Blog post

Be Impossible, Demand the Realistic

McKenzie Wark 7 November 2011

McKenzie Wark, author of The Beach Beneath the Street, spoke to the Occupy Washington Square Park Teach In on 6th November. The original text of his speech is below:

There is a specter haunting Wall St, the specter of a people. We've got them spooked—that unholy alliance of closet fascists and pseudo-liberals who deny we exist: Bloomberg and Fox News, David Brooks and Larry Summers. Its high time that we speak for ourselves, that we take the mic and pass it around.

Those who talk about the 99% without talking about what they really love, what they really desire, what everyday life is a struggle about—they are speaking with a corpse in their mouth. The struggle to live unites us all—in all our differences.
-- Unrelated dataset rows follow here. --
Simulation summary

| crystal | symmetry | system | functional | remark | result | experimental value |
|---|---|---|---|---|---|---|
| ordered CdS0.25Se0.75 | Cm | neutral Cd vacancy (site 1 of 4), 32-atom simulation cell, with respect to the elemental phases | MACE-MPA-0 (machine-learned potential) | - | defect formation energy 2.31 eV | - |
| ordered Mg0.25Zn0.75S0.75Se0.125Te0.125 | Cm | - | PBE | - | volume 22.9 Å³/atom | - |
| yttrium scandate | P3m1 | (11-20) slab, 5.3 Å thick | PBE | - | ionization energy 4.32 eV | - |
| hexagonal zinc telluride | P63mc | (10-10) slab, 14.8 Å thick | PBE | - | electron affinity 3.26 eV | ZnTe (F-43m): electron affinity 3.5 eV (300 K) |
| WTiIr2O8 | Immm | neutral O vacancy (next to 1 Ir, 1 Ti and 1 W), 24-atom simulation cell, with respect to the elemental phases | PBEsol | - | defect formation energy 3.83 eV | - |
| ordered PbSe0.5Te0.5 | P4mm | (1 1 0) slab, 9.5 Å thick | HSE06@PBE | - | computed smallest direct gap 1.036 eV | bulk PbSe0.5Te0.5 (alloy, Fm-3m): band gap 0.3 eV (300 K, optical gap) |
| ordered In0.5Al0.375Ga0.125P0.75As0.25 | Pm | - | PBE | - | mean electron mass 0.07 m_e | - |
| TiSnSe4 | Pmn21 | sheet, 4 layers | rev-vdW-DF2 | - | density of states within about 0.2 eV of the Fermi level 0.327 states/eV per atom | - |
| ordered SrZr0.5Ti0.5O3 | I4/m | (1 0 0) slab, 11.4 Å thick | PBE | - | computed smallest direct gap 2.943 eV | - |
| beta-lithium phosphate | - | Si substituting for P, 1 out of 4 | revPBE | - | computed widest gap near the Fermi level 5.935 eV; computed gap between filled and empty levels 0.029 eV | undoped Li3PO4 (Pnma): optical gap 8.37 eV (single crystal, 78 K, optical absorption edge at K = 100 cm-1) |
| CuCdAsBr | - | two-dimensional (2D) nanosheet | PBEsol | doubtful | work function 5.11 eV | - |
| zinc-blende GaAs | F-43m | (110) surface, 10.1 Å film | PBE+D3(BJ) | - | ionization energy 4.87 eV | ionisation energy 5.56 eV ((110) face) |
| YGe3 | C2/c | Lu substituting for Y, 1 out of 8 | PBEsol | - | substitution energy 0.29 eV | - |
| Pt3ZnNi2 | C2/m | - | PBE | - | net moment 0.29 μB/atom | - |
| Ta4MoS10 | Cm | - | PBE+D3(BJ) | - | lattice constant a 27.33 Å; lattice constant b 3.270 Å; lattice constant c 6.236 Å; density 6.864 g/cm³; mean distance to the nearest neighbour 2.444 Å; β of the conventional cell 98.11 ° | - |
| Co | - | (001) film, about 12 Å thick | RPBE | - | net moment 1.70 μB/atom | - |
| MoP2 | Cmc21 | (010) surface, 5.6 Å film | PBE | doubtful: it includes the strain energy of another functional's geometry | surface energy 1.29 J/m2 | - |
| Pb3CdTe4 | R-3m | - | PBEsol | - | lattice constant a 4.480 Å; lattice constant c 43.73 Å | - |
| ordered Sc0.75Al0.25N | C2/m | - | PBEsol | - | volume 10.5 Å³/atom | - |
| PdAu3 | - | film, in (111) orientation,, ~9 Å thick | PBEsol | - | lattice constant a 5.696 Å; mean distance to the nearest neighbour 2.820 Å; height between the outermost atoms 6.988 Å | - |
| Na4SiGeO6 | Cm | - | PBE0 | - | computed band gap 5.70 eV | - |
| Ge7Si5 | P3m1 | As substituting for Si (site 2 of 5), 1 out of 15 | PET-OMat-S (machine-learned potential) | - | substitution energy 0.24 eV | - |
| ordered In0.5Al0.5P0.5Sb0.5 | Pmm2 | neutral Sb vacancy, 32-atom simulation cell, with respect to the elemental phases | WC | doubtful: it includes the strain energy of another functional's geometry | defect formation energy 2.28 eV | - |
| ferroelectric lithium tantalate | R3c | - | LDA | - | bulk modulus 141 GPa | bulk modulus 126.36 GPa (trigonal, 298 K, adiabatic, Hill average of single-crystal elastic constants) |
Calculated properties

According to ωB97M-V/SMD//B3LYP-D4, the aqueous cleavage of the Hf-O bond of Hf(OH)3-OZr(OH)3 (a cluster model of doped or mixed HfO2) by F⁻ (extra explicit H2O: 3, etchant: 1 mol/L, path: alternative to lowest found, mechanism: metal binds incoming group first) (remark: this method missed its lab check; the metal has fewer neighbors than in many solids, so may react far more easily than its film; the metal may hold too few waters; ωB97M-V's barriers on metals are below measured ones; forms with a further bridge, which can be much lower, were left out) has a Gibbs energy barrier at 25 °C (largest rise from the reactants or any minimum reached first) of 60.9 kJ/mol.
At the ωB97M-V/SMD//B3LYP-D4 level, Si nitride Si-N bond cleavage by NH2O⁻ (Si(NHSiH3)3-NH2 cluster, aqueous phase) (extra explicit waters: 3, etchant: 1 M, mechanism: associative) (remark: this method missed its lab check; a lower path may exist; ωB97M-V's Si-N barriers are far below those from measured etch rates) shows a Gibbs energy barrier at 25 °C (largest rise from the reactants or any minimum reached first) of 65.0 kJ/mol, a log10 of the Eyring rate per bond in s⁻¹ (25 °C, 1 mol/L of etchant) of 1.4 and a log10 of the second-order Eyring rate constant per bond in L mol⁻¹ s⁻¹ (25 °C, dilute limit) of 1.4.
At the ωB97M-V/C-PCM//B3LYP-D4 level, the hydrolytic cleavage of the Si-O bond in aqueous Si(CH3)(OH)2-OSiH3 (a cluster representing a low-k OSG dielectric) (model with 3 extra explicit waters, reacting associatively in pure water) (remark: this method missed its lab check) shows a Gibbs energy barrier at 25 °C (largest rise from the reactants or any minimum reached first) of 113.4 kJ/mol and a log10 of the Eyring rate per bond in s⁻¹ (25 °C, in pure water) of -7.1.
According to LC-ωPBE-D3(BJ)/SMD//B3LYP-D4, Ge–H bond cleavage in GeF3-H by HF in aqueous solution (extra explicit waters: 3, etchant: 1 M, mechanism: associative) (remark: this method missed its lab check; ωB97M-V's barriers for Ge and SiGe are far above those from measured etch rates) has a Gibbs energy barrier at 25 °C (largest rise from the reactants or any minimum reached first) of 88.4 kJ/mol and a log10 of the Eyring rate per bond in s⁻¹ (25 °C, 1 mol/L of etchant) of -2.7.
According to ωB97M-V/C-PCM//B3LYP-D4, aqueous-phase oxidation by H2SO5 of the Si-H bond in silicon modeled as a Si(SiH3)3-H cluster (3 extra explicit H2O, preassociated etchant at 1 mol/L, concerted oxidation) (remark: this method missed its lab check; B3LYP-D4 and ωB97M-V disagree, so the saddle may be misplaced; probably too high, as this functional overestimates saddles with a long O-O bond) has a Gibbs energy barrier at 25 °C (largest rise from the reactants or any minimum reached first) of 148.9 kJ/mol and a log10 of the Eyring rate per bond in s⁻¹ (25 °C, 1 mol/L of preassociated etchant) of -13.3.
According to LC-ωPBE-D3(BJ)/SMD//B3LYP-D4, the aqueous cleavage of the Si-Cl bond of Si(OSiH3)2(OH)-Cl (a cluster model of SiO2 with leftover Cl) by HF (extra explicit waters: 3, etchant: 1 M, mechanism: direct (no adduct), path: alternative to the lowest found) (remark: this method missed its lab check) has a Gibbs energy barrier at 25 °C (largest rise from the reactants or any minimum reached first) of 51.5 kJ/mol.
At the DLPNO-CCSD(T)/CBS//B3LYP-D4 plus ωB97M-V/SMD solvation level, Si-Si oxidation in the SiH2(OH)-SiH2F silicon cluster model by H2O2(aq) (3 additional explicit water molecules, 1 M etchant, stepwise oxidation, alternative to the lowest pathway found) (remark: this method missed its lab check) shows a Gibbs energy barrier at 25 °C (largest rise from the reactants or any minimum reached first) of 98.0 kJ/mol.
At the ωB97M-V/SMD//B3LYP-D4 level, H3PO4-induced splitting of Si(OSiH3)(OH)2-OSiH3 (SiO2 model cluster) at its Si–O bond under aqueous conditions (extra explicit waters: 3, etchant: 1 M, mechanism: associative) (remark: this method missed its lab check) shows a Gibbs energy barrier at 25 °C (largest rise from the reactants or any minimum reached first) of 69.4 kJ/mol, a log10 of the Eyring rate per bond in s⁻¹ (25 °C, 1 mol/L of etchant) of 0.6 and a log10 of the second-order Eyring rate constant per bond in L mol⁻¹ s⁻¹ (25 °C, dilute limit) of 0.6.
At the DLPNO-CCSD(T)/CBS//B3LYP-D4 plus ωB97M-V/SMD solvation level, H3PO4-mediated Si–N bond cleavage in the SiF3-NHSiH3 cluster model of SiN_x in water (3 extra explicit H2O, [etchant] = 1 M, associative alternative to the lowest pathway found) (remark: this method missed its lab check; rough, as a constrained structure stands in for a saddle; ωB97M-V's Si-N barriers are far below those from measured etch rates) shows a Gibbs energy barrier at 25 °C (largest rise from the reactants or any minimum reached first) of 39.4 kJ/mol.
At the ωB97M-V/C-PCM//B3LYP-D4 level, the aqueous oxidation of the Si-C bond of Si(OSiH3)3-CH3 (a cluster model of a low-k organosilicate) by peracetic acid (3 additional explicit water molecules, 1 M etchant, stepwise oxidation) (remark: this method missed its lab check; probably too high, as this functional overestimates saddles with a long O-O bond) shows a Gibbs energy barrier at 25 °C (largest rise from the reactants or any minimum reached first) of 181.0 kJ/mol and a log10 of the Eyring rate per bond in s⁻¹ (25 °C, 1 mol/L of etchant) of -18.9.
According to LC-ωPBE-D3(BJ)/SMD//B3LYP-D4, Si-C cleavage by HF2⁻(aq) in Si(OH)3-C(SiH3)3 (cluster model for SiC or SiCO) (extra explicit waters: 3, etchant: 1 M, mechanism: associative) (remark: this method missed its lab check) has a Gibbs energy barrier at 25 °C (largest rise from the reactants or any minimum reached first) of 102.0 kJ/mol and a log10 of the Eyring rate per bond in s⁻¹ (25 °C, 1 mol/L of etchant) of -5.1.
At the LC-ωPBE-D3(BJ)/SMD//B3LYP-D4 level, the aqueous cleavage of the Si-Si bond of Si(SiH3)F2-SiH3 (a cluster model of silicon) by HF2⁻ with NH4⁺ (3 further explicit waters, etchant at 1 mol/L, its parts already together, an alternative to the lowest path found, associative path) (remark: this method missed its lab check; rough, as a constrained structure stands in for a saddle) shows a Gibbs energy barrier at 25 °C (largest rise from the reactants or any minimum reached first) of 89.8 kJ/mol.
At the ωB97M-V/SMD//B3LYP-D4 level, the breaking of the silicon-silicon bond in Si(OH)2F-SiH3 (a molecular model of silicon) by HF under aqueous conditions (extra explicit waters: 3, etchant: 1 M, mechanism: associative) (remark: this method missed its lab check) shows a Gibbs energy barrier at 25 °C (largest rise from the reactants or any minimum reached first) of 81.6 kJ/mol, a log10 of the Eyring rate per bond in s⁻¹ (25 °C, 1 mol/L of etchant) of -1.5 and a log10 of the second-order Eyring rate constant per bond in L mol⁻¹ s⁻¹ (25 °C, dilute limit) of -1.5.
At the PBE0-D3(BJ)/SMD//B3LYP-D4 level, the aqueous cleavage of the Sn-O bond of Sn(OH)3-OSn(OH)3 (a cluster model of SnO2) by HF (3 further explicit waters, etchant at 1 mol/L, a path on which the metal first binds the new group) (remark: this method missed its lab check; the metal has fewer neighbors than in many solids, so may react far more easily than its film; the metal may hold too few waters; ωB97M-V's barriers on metals are below measured ones; forms with a further bridge, which can be much lower, were left out) shows a Gibbs energy barrier at 25 °C (largest rise from the reactants or any minimum reached first) of 43.9 kJ/mol and a log10 of the Eyring rate per bond in s⁻¹ (25 °C, 1 mol/L of etchant) of 5.1.
According to DLPNO-CCSD(T)/CBS//B3LYP-D4 plus ωB97M-V/SMD solvation, the aqueous cleavage of the Si-H bond of Si(OSiH3)3-H (a cluster model of silicon's native oxide) by water (model with 3 extra explicit waters, reacting associatively in pure water) (remark: this method missed its lab check) has a Gibbs energy barrier at 25 °C (largest rise from the reactants or any minimum reached first) of 124.2 kJ/mol and a log10 of the Eyring rate per bond in s⁻¹ (25 °C, in pure water) of -9.0.
At the ωB97M-V/C-PCM//B3LYP-D4 level, the aqueous reaction of H2O2 with GeH2(GeH3)-GeH3 (a model cluster for germanium) that oxidizes the Ge–Ge bond (3 additional explicit water molecules, 1 M etchant, single-step oxidation) (remark: this method missed its lab check; B3LYP-D4 and ωB97M-V disagree, so the saddle may be misplaced; probably too high, as this functional overestimates saddles with a long O-O bond; ωB97M-V's barriers for Ge and SiGe are far above those from measured etch rates) shows a Gibbs energy barrier at 25 °C (largest rise from the reactants or any minimum reached first) of 179.6 kJ/mol and a log10 of the Eyring rate per bond in s⁻¹ (25 °C, 1 mol/L of etchant) of -18.7.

Calculated properties

## ScAg2Al3 in P6/mmm, #191
r²SCAN results
remark: without LO-TO splitting
highest zone-center phonon frequency: 468 cm-1

## MgNb2O2F8 in C2/m, #12
HSE06+D3(BJ) results
volume: 15.6 Å³/atom

## Cs2CuAuBr6 in I4/mmm, #139
SOGGA11 results
formation energy: -0.91 eV/atom

## Cu5SbTe2 in I4/mmm, #139
HSE06 results
computed band gap: 0.00 eV

## MnRhPtGa in F-43m, #216
rSCAN results
density of states within about 0.2 eV of the Fermi level: 0.300 states/eV per atom
mean Fermi velocity: 6.615 10⁵ m/s
spin polarisation near the Fermi level: 34.59 %
largest spin moment on one atom: 3.963 μB

## BaHfN2 in I-42d
r²SCAN results
hole mass (harmonic mean over directions): 0.806 m_e

## Sc2PbS4 in R-3m, #166
BEEF-vdW results
formation energy: -0.77 eV/atom

## Cu2CdPbS2Se2 in C2
r²SCAN+SOC results
computed band gap: 0.00 eV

First-principles data

Q: What does optB88-vdW//rev-vdW-DF2 give for the reaction Mo(N(CH3)2)* → Mo* + N(CH3)2* on Mo(110) precovered with 10.7 O per nm² (1.12 nm² cell) (remark: this method puts whole depositions too far uphill; the layer rearranges into a higher form than its reference, and a lower one may exist; the layer has a lower arrangement that the search missed)?
A: The energy of reaction with all species adsorbed separately is 0.29 eV.

Q: What does optB88-vdW//r2SCAN+rVV10 give for the reaction [C4H10O3P]* + Ru(tmm)(CO)3 → [C4H10O3P]Ru(tmm)(CO)2* + CO (Ru(tmm)(CO)3 = tricarbonyl(trimethylenemethane)ruthenium) at a full inhibitor layer of butylphosphonic acid (bound by BuPO3H2 + OH* → PC4H10O3* + H2O; 3.4 per nm²) on a-SiO2 with an OH site density of 4.1 sites/nm² (1.45 nm² cell) (remark: not checked against measurements; one patch of a glass that a learned potential made; the slab has a lower form)?
A: The reaction energy from the separated reactants to the adsorbed products is 0.28 eV and the overall reaction energy, separated reactants to separated products is 0.65 eV.

Task: estimate the RPBE//rev-vdW-DF2 result for the reaction CH2CHCCH2* + O* → CH2CCHCH* + OH* on the Ru(10-15) surface (remark: not checked against measurements).
Answer: energy of reaction with all species adsorbed separately 0.16 eV

Task: estimate the optB88-vdW//rev-vdW-DF2 result for the reaction NH3* + O* → NH2* + OH* on the Rh(211) surface (remark: not checked against measurements).
Answer: energy of reaction with all species adsorbed separately -0.45 eV

Task: estimate the rev-vdW-DF2 result for CH2C(CH2)C(CH2)CH2_ads → CH2C(CH)C(CH2)CH2_ads + H_ads on aluminum-terminated RuAl(100) (remark: not checked against measurements).
Answer: energy of reaction with all species adsorbed separately 1.34 eV

Task: estimate the RPBE//rev-vdW-DF2 result for the reaction Ir(C2H4)2(acac)* → Ir(C2H4)(acac)* + C2H4* on Ir(211) (acac: acetylacetonate) (remark: this method puts whole depositions too far uphill).
Answer: energy of reaction with all species adsorbed separately -2.54 eV

Task: estimate the r2SCAN+rVV10 result for the etch step *WO + *Cl → WOCl(g) (the W is an adatom, and takes Cl from the terrace) on Cl-covered W(110) (0.9 Cl atoms per nm² on the terrace) (1.13 nm² cell) (remark: not checked against measurements).
Answer: reaction energy to the adsorbed products, before desorption 0.86 eV and E_rxn to the adsorbed product (lowest-energy configuration found) -0.57 eV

Our ideas are on everybody's minds. Be impossible, demand the realistic. There is tenderness only in the crudest demands. Nobody should go hungry. Nobody should go homeless. Or be crushed by debt.

But what haunts our waking dreams is the power to imagine: The world made real. The world come alive The shadow of a new world without the ded hand of capital and lifeless spectacles.

To Fox and Friends, we are Halloween clowns. To us they are zombies. Wall street are zombies. Fox news are zombies. Congress are zombies. They want to eat our brains. Braaaaaiiiinnns!

We are not afraid of zombies. We are scarier than zombies. We are the old haunting specter, the anonymous class. We are legion, everywhere and nowhere. We come in the name of the grand old cause, to take the world back, before zombies destroy it.

We ghosts have a message, but not from the past. We come from the future. When the lights come on, and the zombies are gone. The owls of Minerva have already flown. They flock at dawn.